Lockheed Martin Space Systems was awarded a contract modification to provide Thermal and Impact Protection System (TIPS) initial test kits and TIPS low-rate initial production units for Trident II (D5) missile deployed system support.
The cost-plus-fixed-fee contract modification, worth around $8.8 million, was awarded by U.S. Navy’s Strategic Systems Programs (SSP) located in Washington, DC. Fiscal 2017 weapons procurement (Navy) funds; fiscal 2018 weapons procurement (Navy) funds; and United Kingdom funding are being obligated at time of award and will not expire at the end of the current fiscal year.
The work will be performed in Sunnyvale, California (57.75 percent); San Jose, California (18 percent); Kingsland, Georgia (10.46 percent); Roseville, California (4.89 percent); Silverdale, Washington (4.18 percent); Westland, Michigan (1.97 percent); Cape Canaveral, Florida (1.75 percent); and other various locations (less than 1 percent each; 1 percent total), and is expected to be completed by June 2019.
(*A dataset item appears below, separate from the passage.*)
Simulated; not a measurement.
{"formula": "LiAgPu2Se4", "space_group": "P2/m", "property": "band gap", "method": {"name": "HSE06, without phonons or spin–orbit coupling", "program": "dft", "known_error": "We have no test on such magnets, and in our tests on four magnetic dioxides of actinides HSE06 missed the measured gap by 0.3 eV on average."}, "notes": ["The least direct gap is taken within one spin.", "HSE06 with spin–orbit coupling isn't set up here for magnets.", "Spin–orbit coupling, which is left out, splits a partly filled f shell, and may change this gap markedly.", "Coordinates of k are in the reciprocal axes of the conventional cell.", "The remaining notes are on the crystal's structure and ground state.", "A partly filled 5f shell has several states in r²SCAN, and a calculation can end in one that is up to 0.1 eV per atom above the lowest, with another gap and another ranking of the magnetic orders.", "r²SCAN puts the filled 5f levels of plutonium too high and the empty ones too low, so the real gap may be much wider than r²SCAN's.", "The ground state's two gaps alone don't show whether spin–orbit coupling has inverted the bands.", "r²SCAN can choose the wrong magnetic order, or give one to a crystal that really has none."], "caution": "The crystal's structure or ground state is in some doubt; see the notes after the results.", "values": {"band_gap_eV": 1.64, "gap_type": "indirect", "valence_top_at": "zone-boundary point k = (0.5, 0, 0)", "conduction_bottom_at": "Γ", "least_direct_gap_eV": 1.95, "least_direct_gap_at": "zone-boundary point k = (0.5, 0, 0)", "band_gap_with_spin_orbit_eV": null}, "structure": {"cell": {"a": 6.832, "b": 4.239, "c": 7.31, "beta": 111.07}, "sites": [["Li", "1a", 0, 0, 0], ["Ag", "1f", 0, 0.5, 0.5], ["Pu", "1e", 0.5, 0.5, 0], ["Pu", "1g", 0.5, 0, 0.5], ["Se", "2m", 0.2462, 0, 0.7524], ["Se", "2n", 0.2484, 0.5, 0.2459]], "relaxed_in": "r²SCAN", "starting_structure": "a calculated one from the Alexandria database"}, "ground_state": {"method": "r²SCAN", "program": "dft", "energy_above_hull_meV_per_atom": 14, "band_gap_eV": 0.41, "band_gap_with_spin_orbit_eV": 0.41, "magnetic_order": "ferromagnetic", "kind_of_order_is_decided_in_this_method": false}, "notes_on_the_results": {"notes": ["Both edges belong to the majority spin.", "The remaining notes are on the crystal's structure and ground state.", "The ground state's moments on plutonium are the spins alone, without the orbital moments that spin–orbit coupling brings. The real moments on plutonium, and their order, may be quite different, or they may vanish.", "The magnetic order is undecided, since the states that were compared may fill their orbitals differently."]}, "run_times": {"this_property": ["HSE06 single point with band energies, 2 runs (8 atoms, 45 k-points, bands at 7 k-points, spin-polarised): 6.8 to 7.1 min each on 16 vCPUs (Intel Xeon).", "PBEsol+U single point, 2 runs (8 atoms, 18 k-points, spin-polarised): 15 to 50 s each on 4 vCPUs (Intel Xeon).", "PBEsol+U search for the lowest filling of the orbitals (8 atoms, 18 k-points, spin-polarised, light settings): 59 s on 4 vCPUs (Intel Xeon).", "Together these used 3.8 vCPU-hours."]}}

UGM-133A Trident II/ Trident D5
UGM-133A Trident II, or Trident D5 is a submarine-launched ballistic missile (SLBM), built by Lockheed Martin Space Systems in Sunnyvale, California, and deployed with the American and British navies.
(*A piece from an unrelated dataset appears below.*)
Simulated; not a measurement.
{"formula": "CdReO4Cl", "space_group": "C2/m", "property": "orbital make-up of the electronic states", "method": {"name": "r²SCAN, with Löwdin's projections of the states", "program": "our DFT code", "known_error": "In our tests on 61 crystals, our DFT code and VASP agreed within 0.05 eV on a centre and 1 point on a share nine times in ten, but another choice of orbitals often changes a share by 10 to 60% of itself, and typically moves a centre by 0.1 eV, or by 0.3 for an early metal's d and 0.7 for a metal's p."}, "notes": ["Our DFT code projects the states on free atoms' orbitals, made orthogonal by Löwdin's method, and our own script averages over energy, so counts and shares are approximate.", "A shell's centre is the mean energy of the middle 80% of its filled states, over all its element's atoms, and its marks are the means around their 10% and 90% points. Its count includes its share of the bonds, so a formally empty shell has one too.", "What a shell has below the lowest energy that is counted, as in the 2s bands of N, O and F, is left out, so its count can be short.", "In our tests against measurement (in arXiv:1505.05245 and arXiv:2007.11150), r²SCAN put the d states of Zn and Cd 1.6 to 3.2 eV too high.", "Energies are from the valence-band top, and states are counted down to −12 eV, or −17 for Cd 4d. A shell may have gaps between its marks, so its centre is a mean and needn't be a level. Weight in a distant band can pull a mark far out, and the centre too.", "The shares of the highest filled and the lowest empty state are means over any states that are degenerate with them. Those within 0.3 eV can differ, since a flatter band nearby can outweigh that state.", "The rest of the states lies in shells that aren't named, such as most elements' outer s, or in no orbital, as between the atoms. Most metals' empty p shells aren't projected on, so their neighbours' counts and shares take in part of that weight.", "These states are calculated without spin–orbit coupling, which would split Re 5d.", "The remaining notes are on the crystal's structure and ground state.", "The gap in r²SCAN is typically 20 to 30% too narrow, by our tests."], "values": {"filled_shells": {"Cd 4d": {"electrons_per_atom": 9.9, "centre_eV": -6.31, "lower_mark_eV": -6.9, "upper_mark_eV": -4.5}, "Re 5d": {"electrons_per_atom": 3.8, "centre_eV": -5.09, "lower_mark_eV": -6.3, "upper_mark_eV": -4.4}, "O 2p": {"electrons_per_atom": 4.8, "centre_eV": -3.0, "lower_mark_eV": -5.7, "upper_mark_eV": -1.4}, "Cl 3p": {"electrons_per_atom": 5.7, "centre_eV": -0.81, "lower_mark_eV": -2.7, "upper_mark_eV": -0.1}}, "shares_within_0.3_eV_of_the_valence_band_top_percent": {"Cl 3p": 91, "O 2p": 4, "Cd 4d": 3, "the rest": 1}, "shares_within_0.3_eV_of_the_conduction_band_bottom_percent": {"Re 5d": 48, "O 2p": 43, "Cl 3p": 1, "the rest": 8}, "shares_of_the_highest_filled_state_percent": {"Cl 3p": 98, "Cd 4d": 1, "O 2p": 1}, "shares_of_the_lowest_empty_state_percent": {"Re 5d": 47, "O 2p": 38, "Cl 3p": 2, "the rest": 13}}, "structure": {"cell": {"a": 9.2, "b": 7.347, "c": 9.823, "beta": 119.72}, "sites": [["Cd", "4i", 0.1584, 0, 0.1992], ["Re", "4i", 0.3564, 0, 0.6578], ["O", "4i", 0.2079, 0, 0.4606], ["O", "4i", 0.4468, 0, 0.3236], ["O", "8j", 0.17, 0.3088, 0.2549], ["Cl", "4i", 0.157, 0, 0.9406]], "relaxed_in": "r²SCAN", "starting_structure": "a calculated one from the Alexandria database"}, "ground_state": {"method": "r²SCAN", "program": "our DFT code", "energy_above_hull_meV_per_atom": 11, "magnetic_order": "none"}, "run_times": {"this_property": ["Our DFT code, r²SCAN single point with density of states (14 atoms, 5×5×5 k-mesh, 10×10×10 k-mesh for the density of states): 57 s on 16 vCPUs (Intel Xeon)."]}}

It was first deployed in March 1990, and remains in service. The Trident II Strategic Weapons System is an improved SLBM with greater accuracy, payload, and range than the earlier Trident C-4. It is a key element of the U.S. strategic nuclear triad.
The missile has a range of 4,230 nautical miles (7,840 km) with full load and approx. 7,500 mi (12,000 km)
with reduced load (exact is classified) with a speculated circular error probable (CEP) of 90 metres (300 ft)
The missile is guided with the MK 6 Astro-inertial guidance navigation system which is able to receive GPS (Global Positioning System) updates.
Trident II missiles are carried by 14 U.S Navy Ohio-class and 4 British Royal Navy Vanguard-class nuclear powered ballistic missile submarines (SSBN)
The Ohio-class SSBNs are able to carry 24 missiles each while Vanguard-class submarines can carry 16 missiles each. The number of missiles on Ohio-class submarines will be reduced to 20 each in coming years, in compliance with the New Strategic Arms Limitation Treaty.
The D5 is the sixth in a series of missile generations deployed since the sea-based deterrent program began 60 years ago. The Trident D5LE (life-extension) version will remain in service until 2042.